EXERCISE » Search for the word "monoclinic" in the entries. Each line that holds it should be copied.

--- START ---

Calculated properties

formula  symmetry  method  result
Mg2CoNpO6  R3  r2SCAN+U  magnetic moment per atom 0.4 Bohr magnetons per atom
BiTiZr  Cmcm  DFT-r2SCAN  Zr 4d partial density of states at the Fermi level per eV per Zr atom 0.67; Ti 3d partial density of states at the Fermi level per eV per Ti atom 0.67; Bi 6s partial density of states at the Fermi level per eV per Bi atom 0.017; Bi 6p partial density of states at the Fermi level per eV per Bi atom 0.090
RhCs2OCl5  Cmcm  r2SCAN+rVV10  Cs 5p orbital occupancy per atom 6.0; DOS-weighted average of E − E_VBM over occupied Cs 5p states -6.00 eV; Rh 4d orbital occupancy per atom 7.1; DOS-weighted average of E − E_VBM over occupied Rh 4d states -3.13 eV; O 2p orbital occupancy per atom 4.4; DOS-weighted average of E − E_VBM over occupied O 2p states -3.21 eV
Ga6Ba5  P6_3/mcm  DFT-r2SCAN  Ba 5d partial density of states at the Fermi level per eV per Ba atom 0.11; Ga 4s partial density of states at the Fermi level per eV per Ga atom 0.007; Ga 4p partial density of states at the Fermi level per eV per Ga atom 0.027
Sc2Zr5In  Amm2  DFT-r2SCAN  ΔE_f -0.1 eV/atom
GaZn6Ru2  C2/m  DFT-r2SCAN  elastic modulus c44 101 GPa; elastic modulus c55 65.1 GPa; elastic modulus c66 69.0 GPa; elastic modulus c15 4.2 GPa; elastic modulus c25 -5.5 GPa; elastic modulus c35 -3.1 GPa
Bi2MgSrBa  Cmc2_1  r2SCAN+rVV10 shifted to the HSE06 gap  calculated absorption onset relative to the band gap 0.18 eV; optical absorption edge at 10 μm⁻¹ (direct transitions only) 1.88 eV; direct optical absorption coefficient α at λ = 589 nm 20 per μm; ideal PCE at 0.5 μm absorber thickness (direct transitions only) 22.8 %
AgTlRbBr6  C2  r2SCAN+rVV10 shifted to the HSE06 gap  refractive index extrapolated to infinite wavelength 2.12; electronic dielectric constant 4.49; RI at 589 nm 2.55; zero-frequency electronic birefringence Δn(0) 0.349; Δn(589 nm) 1.030; optical absorption edge at 1 μm⁻¹ (direct transitions only) 1.30 eV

Calculations on Ge on the Al site (GeAl) (site 3 of 3) in Ag<sub>3</sub>Al<sub>4</sub>Ba<sub>2</sub>Sn in C222, no. 21 (substitution level 1/12) with r²SCAN yield a density of states within about 0.4 eV of the Fermi level of 0.469 states/eV per atom.

Calculations on ZrMn6AlIn5 in P-6m2 with BEEF-vdW yield a density of states within about 0.4 eV of the Fermi level of 0.996 states/eV per atom, a spin polarisation near the Fermi level of -38.88 % and a largest spin moment on one atom of 3.036 μB.

Calculations on In4AlP4Sb in I-4m2 with HSEsol+SOC yield a calculated band gap of 0.8 eV.

With HSE06, we obtain for a neutral H interstitial in La4Pt in I4/m (25-atom cell) a density of states within about 0.4 eV of the Fermi level of 0.971 states/eV per atom.

With r²SCAN, we obtain for a neutral missing Ga atom (VGa) (site 1 of 6) in ordered In<sub>0.125</sub>Ga<sub>0.75</sub>Al<sub>0.125</sub>N in P3m1, no. 156 (48-atom host supercell) a mean outward shift of the defect site's first shell of neighbours of 0.208 Å and a largest shift of a host atom of 0.298 Å.

With r²SCAN+D3(BJ), we obtain for As substituting for S (site 2 of 5) in NbW2S5Te in Cm (6.67% As) a lattice constant a of 12.69 Å, a lattice constant b of 3.307 Å, a lattice constant c of 10.01 Å, a mean distance from the doped site to its 3 nearest neighbours of 2.558 Å and a change in volume per atom of 0.132 %.

Calculations on a neutral Rh-on-Si antisite defect (RhSi) in NbRh<sub>5</sub>Si in P4/mmm, no. 123 (28-atom host supercell) with HSEsol yield a density of states within about 0.4 eV of the Fermi level of 0.620 states/eV per atom.

With GAM, we obtain for the (10-10) surface of MoNi2 in P6/mmm (10.5 Å film) a work function of 4.7 eV.

With LDA, we obtain for Bi on the Si site (BiSi) in monoclinic Cu<sub>2</sub>S<sub>3</sub>Si in Cc, no. 9 (substitution level 1/6) (remark: doubtful: it includes the strain energy of another functional's geometry) a substitution energy of 2.1 eV.

Calculations on AuSbSn in F-43m, no. 216 with HSE06 yield a volume of 26 Å³ per atom.

Calculations on InRh<sub>2</sub>Ta<sub>2</sub> (101) in I4/mmm, no. 139 (d<sub>slab</sub> = 9.3 Å) with PBEsol yield a density of states within about 0.2 eV of the Fermi level of 0.909 states/eV per atom.

Experimentally, bulk Cs3BAs2 (monoclinic) has a band gap of 1.8 eV (single crystal). With PBEsol, we obtain for the (110) surface of Cs3BAs2 in C2/c (13.5 Å film) a calculated band gap of 1.3 eV.

With PBEsol, we obtain for BiMg<sub>2</sub>N (11-20) in R-3m, no. 166 (d<sub>slab</sub> = 6.6 Å) an electron affinity of 3.7 eV.

Calculations on a sheet of GaHgITe with PBEsol (remark: doubtful) yield an ionization potential of 5.6 eV.

Calculations on Ga<sub>2</sub>HfZr<sub>2</sub> (100) in P4/mbm, no. 127 (d<sub>slab</sub> = 10.8 Å) with r²SCAN+SOC yield a density of states within about 0.2 eV of the Fermi level of 1.157 states/eV per atom.

Calculations on ordered PtS<sub>0.2</sub>SeTe<sub>0.8</sub> in P3m1, no. 156 with r²SCAN+D3(BJ) yield a density of states within about 0.4 eV of the Fermi level of 0.300 states/eV per atom.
First-principles data

- SiO2(101) (α-cristobalite, single SiOH: 4.9 nm⁻²), C atom (in C12H31MoN4; bonded to N and 3 C; C-N 1.48 Å, C-C 1.52 to 1.53 Å) of the adsorbed product of the step O-H* + Mo(NtBu)2(NMe2)2 → O-Mo(NtBu)(NHtBu)(NMe2)2*, coverage 0.61 × 10¹⁴ cm⁻²: r2SCAN ΔSCF on r2SCAN+rVV10 geometries (remark: not checked against measurements; the product may have lower forms) core-level C 1s binding-energy shift (relative to C bonded to N and 3 C in gaseous Mo(NtBu)2(NMe2)2) 0.11 eV, initial-state part of the C 1s shift (relative to C bonded to N and 3 C in gaseous Mo(NtBu)2(NMe2)2) 0.60 eV, final-state (screening) part of the C 1s shift (relative to C bonded to N and 3 C in gaseous Mo(NtBu)2(NMe2)2) -0.49 eV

With GGA-PBEsol, we obtain for ordered Ga$_{0.5}$Al$_{0.5}$P$_{0.5}$Sb$_{0.5}$ in Pmm2 ((010) in-plane biaxial strain of -2%) a distance from antimony to the furthest atom in its first coordination sphere of 2.581 Å and a relative change in the (010) interplanar spacing of 1.302 %. With rev-vdW-DF2, we obtain for a two-dimensional (2D) nanosheet of ZrSnS$_{2}$Te$_{2}$ (strained -0.75% along both in-plane axes) (remark: doubtful) a work function of 4.5 eV. Calculations on Ni$_{6}$SbTe$_{2}$ in I4mm with GGA-PBE yield a near-Fermi-level density of states (DOS, window half-width ≈ 0.2 eV) of 0.711 states/eV per atom. Calculations on In$_{4}$YN$_{5}$ in I4/m ((001) in-plane biaxial strain of -0.75%) with mBJ yield a hole effective mass (harmonic mean over directions) of 0.679 m_e. With GGA-PBE, we obtain for CSi$_{3}$O$_{8}$ in C2/m a lowest ω$_{opt}$(Γ) (< 0 if imaginary) of -431.0 1/cm and an average ε$_{∞}$ of 4.269. With SevenNet-l3i5 (machine-learned potential), we obtain for TiW2NbSi4 in Pmm2 a V/N of 15 Å3/atom. In experiments on unstrained Cu2HgSnSe4 (I-42m), the volume is 24.25 Å³/atom (diffraction). Calculations on stannite Cu2HgSnSe4 in I-42m (+4.5% uniaxial strain along [001]) with r²SCAN yield a V/N of 25 Å3/atom. With GFN1-xTB (tight binding), we obtain for SiC$_{7}$ in P-43m ((001)-plane biaxial strain: +2.4%, cell clamped out of plane) a strain energy of 22.16 meV per atom and an average in-plane normal stress (+ tensile, − compressive) of 20.26 GPa. Calculations on LiTl$_{2}$SbI$_{6}$ in Fm-3m with GGA-PBEsol yield a lowest ω$_{opt}$(Γ) (< 0 if imaginary) of -41.93 1/cm, an average ε$_{∞}$ of 6.527, an orientationally averaged refractive index in the long-wavelength limit of 2.555 and an extraordinary minus ordinary refractive index of 0.000. In the lab, Fe (Im-3m) shows a volume of 11.78 Å³/atom (298 K, diffraction). With GGA-PBE, we obtain for α-elemental iron (relaxed from bcc) a V/N of 11 Å3/atom. Calculations on Ag$_{2}$Au in P-3m1 with GGA-PBEsol (remark: without LO-TO splitting) yield a highest phonon wavenumber at q = 0 (without LO–TO splitting) of 165 1/cm. With r²SCAN+rVV10, we obtain for TiCoNi2Al2 in Amm2 (+1.6% uniaxial strain along [010]) a near-Fermi-level density of states (DOS, window half-width ≈ 0.2 eV) of 0.652 states/eV per atom. With SevenNet-0 (machine-learned potential), we obtain for Re2CoB2 in P4/mbm a V/N of 10 Å3/atom. Calculations on ordered In$_{0.5}$Al$_{0.5}$P$_{0.75}$As$_{0.25}$ in Pm with GGA-PBEsol yield an enthalpy of formation of -0.3 eV per atom. With SevenNet-0 (machine-learned potential), we obtain for Mg2ZnO3 in P-3m1 (-3% uniaxial strain along [0001], other dimensions held) a lowest ω$_{opt}$(Γ) (< 0 if imaginary) of 152.4 1/cm. With GGA-PBE, we obtain for ferroelectric LiNbO3 in R3c (at 1.5 GPa) a hole effective mass (harmonic mean over directions) of 1.927 m_e.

--- END ---

YOUR SOLUTION »
With LDA, we obtain for Bi on the Si site (BiSi) in monoclinic Cu<sub>2</sub>S<sub>3</sub>Si in Cc, no. 9 (substitution level 1/6) (remark: doubtful: it includes the strain energy of another functional's geometry) a substitution energy of 2.1 eV.
Experimentally, bulk Cs3BAs2 (monoclinic) has a band gap of 1.8 eV (single crystal). With PBEsol, we obtain for the (110) surface of Cs3BAs2 in C2/c (13.5 Å film) a calculated band gap of 1.3 eV.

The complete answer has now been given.